5.1 Models as Expectations

But a simple summary statistic, such as the mean of a set of numbers, is not enough to formulate a model. A statistical model must also impose some structure on the data. At its core, a statistical model provides a description of how the world works and how the data were generated. The model is essentially an expectation of the relationships between various factors in the real world and in your dataset. What makes a model a statistical model is that it allows for some randomness in generating the data.

5.1.1 Applying the normal model

Perhaps the most popular statistical model in the world is the Normal model. This model says that the randomness in a set of data can be explained by the Normal distribution, or a bell-shaped curve. The Normal distribution is fully specified by two parameters—the mean and the standard deviation.

Take the data that we described in the previous section—the amount of money 20 people were willing to pay for a hypothetical new product. The hope is that these 20 people are a representative sample of the entire population of people who might purchase this new product. If that’s the case, then the information contained in the dataset can tell you something about everyone in the population.

To apply the Normal model to this dataset, we just need to calculate the mean and standard deviation. In this case, the mean is $17.2 and the standard deviation is $10.39. Given those parameters, our expectation under the Normal model is that the distribution of prices that people are willing to pay looks something like this.

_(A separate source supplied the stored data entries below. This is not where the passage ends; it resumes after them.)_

# Approximate values from a learned model for materials that may not exist (not first-principles results)

We ran ML-r2SCAN+rVV10 on bilayer Mn2NiSe4 (remark: this method failed a lab check) and found that its W_sep is 0.471 J/m^2.

We ran ML-r2SCAN+rVV10 on 2L-V2Se2O7H2 (remark: this method failed a lab check) and found that its W_sep is 0.610 J/m^2.

We ran ML-r2SCAN+rVV10 on the V bilayer (remark: this method failed a lab check) and found that its W_sep is 0.400 J/m^2.

We ran ML-r2SCAN+rVV10 on bilayer Nb2PdTe6 (remark: this method failed a lab check) and found that its W_sep is 0.360 J/m^2.

We ran ML-r2SCAN+rVV10 on 2L-InOCl (remark: this method failed a lab check) and found that its W_sep is 0.211 J/m^2.

When 2L-Te2PdSe6 is calculated with ML-r2SCAN+rVV10 (remark: this method failed a lab check), the W_sep is 0.339 J/m^2.

We ran ML-r2SCAN+rVV10 on 2L-TaOCl2 (remark: this method failed a lab check) and found that its W_sep is 0.227 J/m^2.

We ran ML-r2SCAN+rVV10 on 2L-La2PBr2 (remark: this method failed a lab check) and found that its W_sep is 0.203 J/m^2.

We ran ML-r2SCAN+rVV10 on 2L-GaTe (remark: this method failed a lab check) and found that its W_sep is 0.232 J/m^2.

When bilayer CuCrP2Se6 (group 148) is calculated with ML-r2SCAN+rVV10 (remark: this method failed a lab check), the W_sep is 0.275 J/m^2.

We ran ML-r2SCAN+rVV10 on 2L-SnCl4 (remark: this method failed a lab check) and found that its W_sep is 0.174 J/m^2.

When 2L-Nb2PtS6 is calculated with ML-r2SCAN+rVV10 (remark: this method failed a lab check), the W_sep is 0.352 J/m^2.

When 2L-OsNI is calculated with ML-r2SCAN+rVV10 (remark: this method failed a lab check), the W_sep is 0.320 J/m^2.

When 2L-GeTe2S6 is calculated with ML-r2SCAN+rVV10 (remark: this method failed a lab check), the W_sep is 0.275 J/m^2.

When 2L-Ni2S is calculated with ML-r2SCAN+rVV10 (remark: this method failed a lab check), the W_sep is 0.467 J/m^2.

When 2L-LiAlI4O12 is calculated with ML-r2SCAN+rVV10 (remark: this method failed a lab check), the W_sep is 0.697 J/m^2.

When 2L-VTe2 is calculated with ML-r2SCAN+rVV10 (remark: this method failed a lab check), the W_sep is 0.361 J/m^2.

When 2L-TcTe2 is calculated with ML-r2SCAN+rVV10 (remark: this method failed a lab check), the W_sep is 0.329 J/m^2.

We ran ML-r2SCAN+rVV10 on 2L-LaGeCl (remark: this method failed a lab check) and found that its W_sep is 0.292 J/m^2.

We ran ML-r2SCAN+rVV10 on bilayer ZrAgP2Se6 (remark: this method failed a lab check) and found that its W_sep is 0.264 J/m^2.

We ran ML-r2SCAN+rVV10 on 2L-FeGa2S4 (remark: this method failed a lab check) and found that its W_sep is 0.263 J/m^2.

We ran ML-r2SCAN+rVV10 on 2L-YSe3 (remark: this method failed a lab check) and found that its W_sep is 0.372 J/m^2.

When 2L-ZrSeS is calculated with ML-r2SCAN+rVV10 (remark: this method failed a lab check), the W_sep is 0.278 J/m^2.

When bilayer Sb4Te3Se3 is calculated with ML-r2SCAN+rVV10 (remark: this method failed a lab check), the W_sep is 0.310 J/m^2.

When bilayer HfNCl is calculated with ML-r2SCAN+rVV10 (remark: this method failed a lab check), the W_sep is 0.251 J/m^2.

When 2L-MnSb2Te4 is calculated with ML-r2SCAN+rVV10 (remark: this method failed a lab check), the W_sep is 0.314 J/m^2.

We ran ML-r2SCAN+rVV10 on 2L-VSe3 (remark: this method failed a lab check) and found that its W_sep is 0.369 J/m^2.

When bilayer CuPb2O2Cl2 is calculated with ML-r2SCAN+rVV10 (remark: this method failed a lab check), the W_sep is 0.350 J/m^2.

We ran ML-r2SCAN+rVV10 on 2L-HgAsSe3 (remark: this method failed a lab check) and found that its W_sep is 0.293 J/m^2.

When 2L-O2Te3 is calculated with ML-r2SCAN+rVV10 (remark: this method failed a lab check), the W_sep is 0.388 J/m^2.

We ran ML-r2SCAN+rVV10 on 2L-FeTeO3 (remark: this method failed a lab check) and found that its W_sep is 0.454 J/m^2.

We ran ML-r2SCAN+rVV10 on 2L-MoNBr3 (remark: this method failed a lab check) and found that its W_sep is 0.184 J/m^2.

Figure 5.1: Normal Model for Prices

According to the model, about 68% of the population would be willing to pay somewhere between $6.81 and $27.59 for this new product. Whether that is useful information or not depends on the specifics of the situation, which we will gloss over for the moment.

You can use the statistical model to answer more complex questions if you want. For example, suppose you wanted to know “What proportion of the population would be willing to pay more than $30 for this book?” Using the properties of the Normal distribution (and a little computational help from R), we can easily do this calculation.

pnorm(30, mean = mean(x), sd = sd(x), lower.tail = FALSE)

[1] 0.1089893

So about 11% of the population would be willing to pay more than $30 for the product. Again, whether this is useful to you depends on your specific goals.

Note that in the picture above there is one crucial thing that is missing—the data! That’s not exactly true, because we used the data to draw the picture (to calculate the mean and standard deviation of the Normal distribution), but ultimately the data do not appear directly in the plot. In this case we are using the Normal distribution to tell us what the population looks like, not what the data look like.

The key point here is that we used the Normal distribution to setup the shape of the distribution that we expect the data to follow. The Normal distribution is our expectation for what the data should look like.